Connecting the Dots: Document-level Neural Relation Extraction with Edge-oriented Graphs 關係抽取論文總結
文章目錄
往期文章目錄連結
Relation Extraction (RE)
Relation Extraction (RE): The extraction of relations between named entities in text.
Relation Extraction is an important task of NLP. Most existing works focus on intra-sentence RE. In fact, in real-world scenarios, a large amount of relations are expressed across sentences. The task of identifying these relations is named inter-sentence RE.
Typically, inter-sentence relations occur in textual snippets with several sentences, such as documents. In these snippets, each entity is usually repeated with the same phrases or aliases, the occurrences of which are often named entity mentions and regarded as instances of the entity.
The multiple mentions of the target entities in different sentences can be useful for the identification of inter-sentential relations, as these relations may depend on the interactions of their mentions with other entities in the same document. The figure above is an good example of identifying the relationship between “ethambutol”, “isoniazid” and “scotoma”, where they all interact with the green colored entity (and its alias).
document-level RE
-
In concept, document-level RE the input is considered an annotated document. The annotations include concept-level entities as well as multiple occurrences of each entity under the same phrase of alias, i.e., entity mentions.

|---|

• **What the exercise asks**
According to the text on document-level relation extraction, what is the task of identifying relations expressed across sentences called?

• **Extracted material**
|---|

DFT results

At the PBEsol+D3(BJ) level, AlBPSb in P3m1 shows a volume per atom of 19.0 Å^3/atom.
According to r2SCAN+SOC, half-Heusler TiPtGe has a volume per atom of 17.5 Å^3/atom.
According to DFT (PBE), Pb2TeS in P4/mmm has a volume per atom of 31.9 Å^3/atom.
According to PET-OMAD-S (machine-learned potential), B2AlP2Sb in I-4m2 has a volume per atom of 16.3 Å^3/atom.
At the DFT (PBEsol) level, cadmium difluoride (CdF$_{2}$) in P4$_{2}$/mnm shows a volume per atom of 15.2 Å^3/atom. In the lab, CdF2 (Fm-3m) shows a volume of 13.03 Å³/atom (diffraction).
At the PET-MAD-S 1.6 (machine-learned potential) level, sodium lithium cobalt oxide (NaLiCo$_{2}$O$_{4}$) in R-3m (2 + 2 superlattice) shows a volume per atom of 8.6 Å^3/atom.
According to optB88-vdW, bcc elemental lithium (-3% biaxial strain in the (001) plane) has a volume per atom of 20.0 Å^3/atom. In experiments on unstrained Li (Im-3m), the volume is 21.61 Å³/atom (293 K, diffraction).
According to EAM (force field), gamma-TiCu in P4/nmm (at 1.5 GPa) has a volume per atom of 14.6 Å^3/atom. As measured, TiCu (P4/nmm) at ambient pressure has a volume of 14.22 Å³/atom (diffraction).
At the DFT (PBE) level, fluorite-type lanthanum dihydride (-0.5% biaxial strain in the (001) plane) shows a volume per atom of 15.1 Å^3/atom. In the lab, unstrained LaH2 (Fm-3m) shows a volume of 15.17 Å³/atom (diffraction).
At the PBE+U level, delafossite AgInO2 in R-3m shows a volume per atom of 15.5 Å^3/atom. In the lab, it shows a volume of 14.63 Å³/atom (diffraction).
At the DFT-LDA level, scheelite zirconium orthogermanate shows a volume per atom of 10.1 Å^3/atom. Experimentally, ZrGeO4 (I41/a) has a volume of 10.41 Å³/atom (diffraction).
According to r2SCAN meta-GGA, rhombohedral perovskite lanthanum aluminium oxide (at 9 GPa) has a volume per atom of 10.4 Å^3/atom. In experiments on LaAlO3 (R-3c) at ambient pressure, the volume is 10.85 Å³/atom (diffraction).
According to PET-OMAD-S (machine-learned potential), CaF2-type PtGa$_{2}$ (-1% biaxial strain in the (110) plane) has a volume per atom of 17.1 Å^3/atom. In the lab, unstrained PtGa2 (Fm-3m) shows a volume of 17.21 Å³/atom (diffraction).
At the PET-MAD-S 1.6 (machine-learned potential) level, tin silicide (SnSi$_{2}$) in I-4m2 shows a volume per atom of 24.7 Å^3/atom.
At the DFT (PBEsol) level, rock-salt caesium iodide shows a volume per atom of 55.9 Å^3/atom. In experiments on CsI (Pm-3m), the volume is 47.62 Å³/atom (diffraction).
According to PET-OMat-S (machine-learned potential), Ca$_{2}$PI in R-3m has a volume per atom of 30.0 Å^3/atom. Experimentally, it has a volume of 29.75 Å³/atom (diffraction).
At the PET-OMat-S (machine-learned potential) level, TiAgMoAl$_{5}$ intermetallic in P4/mmm shows a volume per atom of 15.8 Å^3/atom.
At the DFT (PBE) level, W$_{3}$Ni intermetallic in Pm-3m shows a volume per atom of 14.9 Å^3/atom.
According to vdW-DF-cx, Ti2HfCN2 in I4/mmm has a volume per atom of 10.5 Å^3/atom.
At the DFT (PBEsol) level, AlBP$_{2}$ in P3m1 shows a volume per atom of 15.8 Å^3/atom.
According to DFT (PBEsol), dhcp lanthanum metal has a volume per atom of 34.4 Å^3/atom. When it is measured, the volume is 37.42 Å³/atom (diffraction).
According to r2SCAN meta-GGA, Ta$_{3}$Ag intermetallic in Pm-3m has a volume per atom of 17.7 Å^3/atom.
According to PET-OMAD-S (machine-learned potential), Al2PSb in R3m has a volume per atom of 24.5 Å^3/atom.
At the PET-MAD-S 1.6 (machine-learned potential) level, HfSiC$_{2}$ in P-4m2 shows a volume per atom of 12.9 Å^3/atom.
At the r2SCAN meta-GGA level, tantalum molybdenum nitride (TaMoN$_{2}$) in Pmm2 shows a volume per atom of 10.4 Å^3/atom.
At the TPSS level, rock-salt cadmium(II) selenide shows a volume per atom of 23.4 Å^3/atom. As measured, CdSe (P63mc) has a volume of 28.05 Å³/atom (diffraction).
At the PET-MAD-S 1.6 (machine-learned potential) level, CaBe2P2 in P-3m1 shows a volume per atom of 16.1 Å^3/atom.
At the DFT (PBEsol) level, lanthanum hexaboride (LaB$_{6}$) in Pm-3m (+2% uniaxial strain along [001]) shows a volume per atom of 10.2 Å^3/atom. Experiment gives unstrained LaB6 (Pm-3m) a volume of 10.26 Å³/atom (diffraction).
At the PET-MAD-S 1.6 (machine-learned potential) level, rutile zinc(II) fluoride in P4$_{2}$/mnm (at 3 GPa) shows a volume per atom of 11.2 Å^3/atom. As measured, ZnF2 (P42/mnm) at ambient pressure has a volume of 11.55 Å³/atom (diffraction).
According to MACE-MPA-0 (machine-learned potential), ScGaN2 in P3m1 (+1% biaxial strain in the (0001) plane) has a volume per atom of 13.2 Å^3/atom.
At the r2SCAN meta-GGA level, rock-salt lanthanum monotelluride shows a volume per atom of 34.2 Å^3/atom. Experiment gives it a volume of 32.91 Å³/atom (diffraction).
At the DFT (PBEsol) level, rock-salt tantalum(IV) carbide in Fm-3m (at 16 GPa) shows a volume per atom of 10.5 Å^3/atom. In the lab, TaC (Fm-3m) at ambient pressure shows a volume of 11.04 Å³/atom (diffraction).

|---|

• **Answer space**
It is named inter-sentence RE.